American consumer confidence index edged down to 135.1 in August, from July’s upwardly revised reading of 135.8, the U.S. Conference Board reported Tuesday. Economists were expecting to see a decline in the index, with market consensus projecting a reading of 129.5.
Immediately after the release, December Comex gold was trading at $1,541.80, up 0.30% on the day.
The Present Situation Index, which describes consumers’ views on current business and labor market conditions, rose to 177.2 from 170.9, marking the highest level in nearly 19 years. Meanwhile, the Expectations Index, which represents consumers’ short-term outlook on income, business, and labor market, declined to 107.0 from 112.4.
“Consumers’ assessment of current conditions improved further … Expectations cooled moderately, but overall remain strong. While other parts of the economy may show some weakening, consumers have remained confident and willing to spend,” said Lynn Franco, senior director of Economic Indicators at The Conference Board.
However, the report warned that if the U.S.-China trade war persists for much longer, consumer confidence will be impacted.
“If the recent escalation in trade and tariff tensions persists, it could potentially dampen consumers’ optimism regarding the short-term economic outlook,” Franco added.
Looking at the labor market, the report noted that the outlooks on jobs was “less positive,” as the number of consumers expecting more jobs in the months ahead declined slightly to 19.7 from 19.9.
Traders closely watch the consumer optimism survey as it is a potential leading indicator for economic growth. The more optimistic consumers feel, the more likely they are going to spend money and vice versa.
After digesting the data, economists said that American consumers are not picking up on Wall Street’s worries just yet.

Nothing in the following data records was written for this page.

Formula  Symmetry  System  Method  Result  observed
FeB-type TiSi (001)  Pnma, orthorhombic  9.9 Å thick layer  DFT-LDA  calculated bandgap 0.00 eV  bulk TiSi (Pnma): band gap 0 eV (metallic, no gap)
LaCu2Si2 (100)  I4/mmm, tetragonal  8.2 Å thick layer  DFT (PBEsol)  WF 3.92 eV  -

Calculated properties

Crystal  Space group  Theory  Volume [Å³ per atom]  observed
SbO2 (diantimony tetroxide)  I4_1/amd  LDA  15  SbO2 (Pna21): volume = 12.83 Å³/atom (diffraction)
BaCu2GeS4  I-42m  MACE-MPA-0 (machine-learned potential)  22  BaCu2GeS4 (P31): volume = 21.65 Å³/atom (diffraction)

Simulation summary

According to DFT-r2SCAN, In2GaAl3Sb6 (P31m) has a computed band gap of 0.79 eV.

According to DFT-PBEsol, Cs2RuO2Cl4 (I4/mmm) has a computed band gap of 1.34 eV.

At the DFT-HSE06 level, 2H-carborundum (P6<sub>3</sub>mc, hexagonal) shows a computed band gap of 3.16 eV. As measured, it has a band gap of 3.2 eV (2H).

At the DD-RSH-CAM level, InGaAlP3 (P3m1) shows a computed band gap of 1.97 eV.

According to WC, K<sub>2</sub>LiGaF<sub>6</sub> (Fm-3m, cubic) has a computed band gap of 6.48 eV.

According to DFT-HSE06, TiZr<sub>3</sub> (Pmm2, orthorhombic) has a computed band gap of 0.00 eV. Measurements on Ti0.25Zr0.75 (alloy, α (hcp), P63/mmc) find a band gap of 0 eV (a metal, no gap).

According to DFT-HSE06, wolframite indium orthoniobate has a computed band gap of 4.87 eV.

At the HSE06+D3 level, InBr3 (C2/m) shows a computed band gap of 3.85 eV.

According to HSE03, AsSeBr (P21/m) has a computed band gap of 1.43 eV.

At the SCAN level, beta1-Cu3Al (Fm-3m) shows a computed band gap of 0.00 eV.

At the ωB97X level, gallium(III) arsenate (Cmmm, orthorhombic) shows a computed band gap of 7.94 eV.

According to rVV10, SnWSSe<sub>3</sub> (P3m1, trigonal) (with the lattice vectors of TiWSSe<sub>3</sub>) has a computed band gap of 0.00 eV.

Calculated properties

Q: What does DFT (PBEsol) give for the (110) surface of Co2CuAl3 (space group P4/mmm) (10.0 Å film)?
A: The work function Φ is 4.84 eV.

Task: estimate the DFT (PBEsol) result for NiPdGe2 (010) (space group P2_1/m) (7.0 Å thick).
Answer: surface energy 1.51 J/m2

Task: estimate the HSE06 hybrid DFT result for AlTaZrC (10-10) (space group P6_3mc) (8.2 Å thick).
Answer: work function Φ 4.00 eV

Q: What does DFT (PBEsol) give for CoRuBaO5 (space group C2/c) (remark: doubtful)?
A: The lowest optical-branch frequency at the BZ center (negative for an imaginary mode) is 38.04 cm-1.

Q: What does LDA+U give for CuNaK2F6 elpasolite (remark: not the ground state)?
A: The largest atomic spin magnetic moment is 1.119 μB.

Task: estimate the r2SCAN meta-GGA result for Si incorporated on the Sn sublattice (SiSn) in yuanjiangite (SnAu) (with 4.17% silicon) (remark: doubtful).
Answer: electronic density of states near the Fermi level (within about 0.4 eV) 0.407 states/eV per atom

Q: What does HSE06 hybrid DFT give for PtPdMg4H8 (space group Cmmm)?
A: The electronic density of states near the Fermi level (within about 0.4 eV) is 0.073 states/eV per atom.

Q: What does r2SCAN meta-GGA give for Ga2MnMo3C2 (space group P3m1)?
A: The magnetic moment per atom is 0.28 μ_B/atom.

Q: What does HSE06 hybrid DFT give for ScIn2LaO6 (space group P1)?
A: The E_f is -2.61 eV/atom.

Q: What does r2SCAN+rVV10 give for Rh6VMg5 (010) (space group Cmmm) (6.5 Å thick)?
A: The work function Φ is 4.23 eV.

Q: What does DFT (PBEsol) give for Sc incorporated on the In sublattice (ScIn) in NaCl-type indium(II) selenide (with 3.7% scandium) (remark: doubtful: the k-mesh, or the interpolation on it, may be too coarse)?
A: The electronic density of states near the Fermi level (within about 0.4 eV) is 0.392 states/eV per atom.

Q: What does DFT-LDA give for a neutral Mo-site vacancy (v_Mo) in AlMoV6 (space group Pm-3) (simulation box of 32 atoms)?
A: The electronic density of states near the Fermi level (within about 0.4 eV) is 1.220 states/eV per atom.

Task: estimate the MS1 result for a neutral Ta-site vacancy (VTa) (13-fold site) in Ni2Ta3 (space group I4/mmm) (simulation box of 25 atoms).
Answer: electronic density of states near the Fermi level (within about 0.4 eV) 0.854 states/eV per atom

Task: estimate the r2SCAN+SOC result for BiInAg (100) (space group Immm) (4.2 Å thick).
Answer: work function Φ 4.50 eV

Task: estimate the rVV10 result for Bi2AuF12 (space group P-1) (remark: without LO-TO splitting).
Answer: highest phonon wavenumber at q = 0 (without LO–TO splitting) 576 cm-1

Q: What does GAM give for KGeO6I (space group P312)?
A: The computed maximum gap around the Fermi energy is 2.796 eV and the computed energy of the lowest unoccupied state relative to the highest occupied state is 2.796 eV.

Q: What does r²SCAN+rVV10 give for Si2Te3 (C2/c)?
A: The r2SCAN phonon thermal conductivity in the a direction at 300 K from Boltzmann transport theory is 0.57 W m-1 K-1, the b-axis lattice thermal conductivity at 300 K from the Boltzmann transport equation with r2SCAN is 0.69 W m-1 K-1, the c-axis κ_lat at 300 K from first-principles Boltzmann transport (r²SCAN) is 6.01 W m-1 K-1, the r2SCAN BTE mean free path Λ50 at 50% thermal conductivity accumulation at 300 K is 35.8 nm, the average lattice thermal conductivity κL at 300 K without isotope scattering (Boltzmann transport equation, r2SCAN) is 2.50 W m-1 K-1 and the Γ_4ph/Γ_total of heat-carrying phonons at 300 K (r2SCAN, BTE) is 16.0 %.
Calculated properties

crystal; symmetry; theory; result; experiment
TiSbP3; Pm, #6; PBEsol; "density 4.794 g/cm³; mean distance to the nearest neighbour 2.364 Å; lattice constant a 5.340 Å; lattice constant b 3.226 Å; lattice constant c 5.727 Å; β of the conventional cell 112.8 °"; -
Fe6AlGaSi4; P6/mmm, #191; PBEsol; "density 5.773 g/cm³; mean distance to the nearest neighbour 2.369 Å; lattice constant a 4.896 Å; lattice constant c 7.541 Å; mean distance from Ga to its 6 nearest neighbours 2.448 Å; mean distance from Al to its 6 nearest neighbours 2.448 Å"; -
EuIr2; Fd-3m, #227; PBEsol; "density 16.56 g/cm³; mean distance to the nearest neighbour 2.823 Å; lattice constant a 7.550 Å; mean distance from Ir to its 6 nearest neighbours 2.669 Å"; a = 7.566 Å (C15 Laves phase (Cu2Mg type))
La3Al5SnO14; P321, #150; HSE06; "density 5.091 g/cm³; mean distance to the nearest neighbour 1.860 Å; lattice constant a 8.168 Å; lattice constant c 5.048 Å; mean distance from Al to its 4 nearest neighbours 1.767 Å"; -
TiNb3Mo2Al4; P1, #1; r2SCAN; "density 6.394 g/cm³; mean distance to the nearest neighbour 2.671 Å; lattice constant a 5.308 Å; lattice constant b 5.310 Å; lattice constant c 6.946 Å; mean distance from Ti to its 14 nearest neighbours 2.949 Å"; -
KNaLiAu3P2; R3m, #160; PBEsol; "density 6.892 g/cm³; mean distance to the nearest neighbour 2.612 Å; lattice constant a 5.752 Å; lattice constant c 18.21 Å; mean distance from Na to its 14 nearest neighbours 3.322 Å; mean distance from Li to its 14 nearest neighbours 3.327 Å"; -
Hf7Ta; Im-3m; r2SCAN; "density 13.81 g/cm³; mean distance to the nearest neighbour 3.034 Å; lattice constant a 7.006 Å; mean distance from Ta to its 8 nearest neighbours 3.034 Å; mean distance from Hf to its 8 nearest neighbours 3.034 Å"; -
ordered Zr1.5Ti0.5Ge; Fmm2, #42; r2SCAN; "density 6.759 g/cm³; mean distance to the nearest neighbour 2.760 Å; lattice constant a 5.335 Å; lattice constant b 9.190 Å; lattice constant c 9.357 Å; mean distance from Zr to its 15 nearest neighbours 3.199 Å"; -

“The 135.1 level for the Conference Board measure in August was well above market expectations, and included a further climb in readings on ‘current conditions’ … Plans to buy vehicles edged up a bit, while home/appliance purchase plans went the other way,” said CIBC Capital Markets chief economist Avery Shenfeld. “The results are consistent with our view that domestic demand will cushion the U.S. from the downdraft on the trade side, limiting the Fed to one further mid-cycle ease. The upside surprise isn't likely to move markets today.”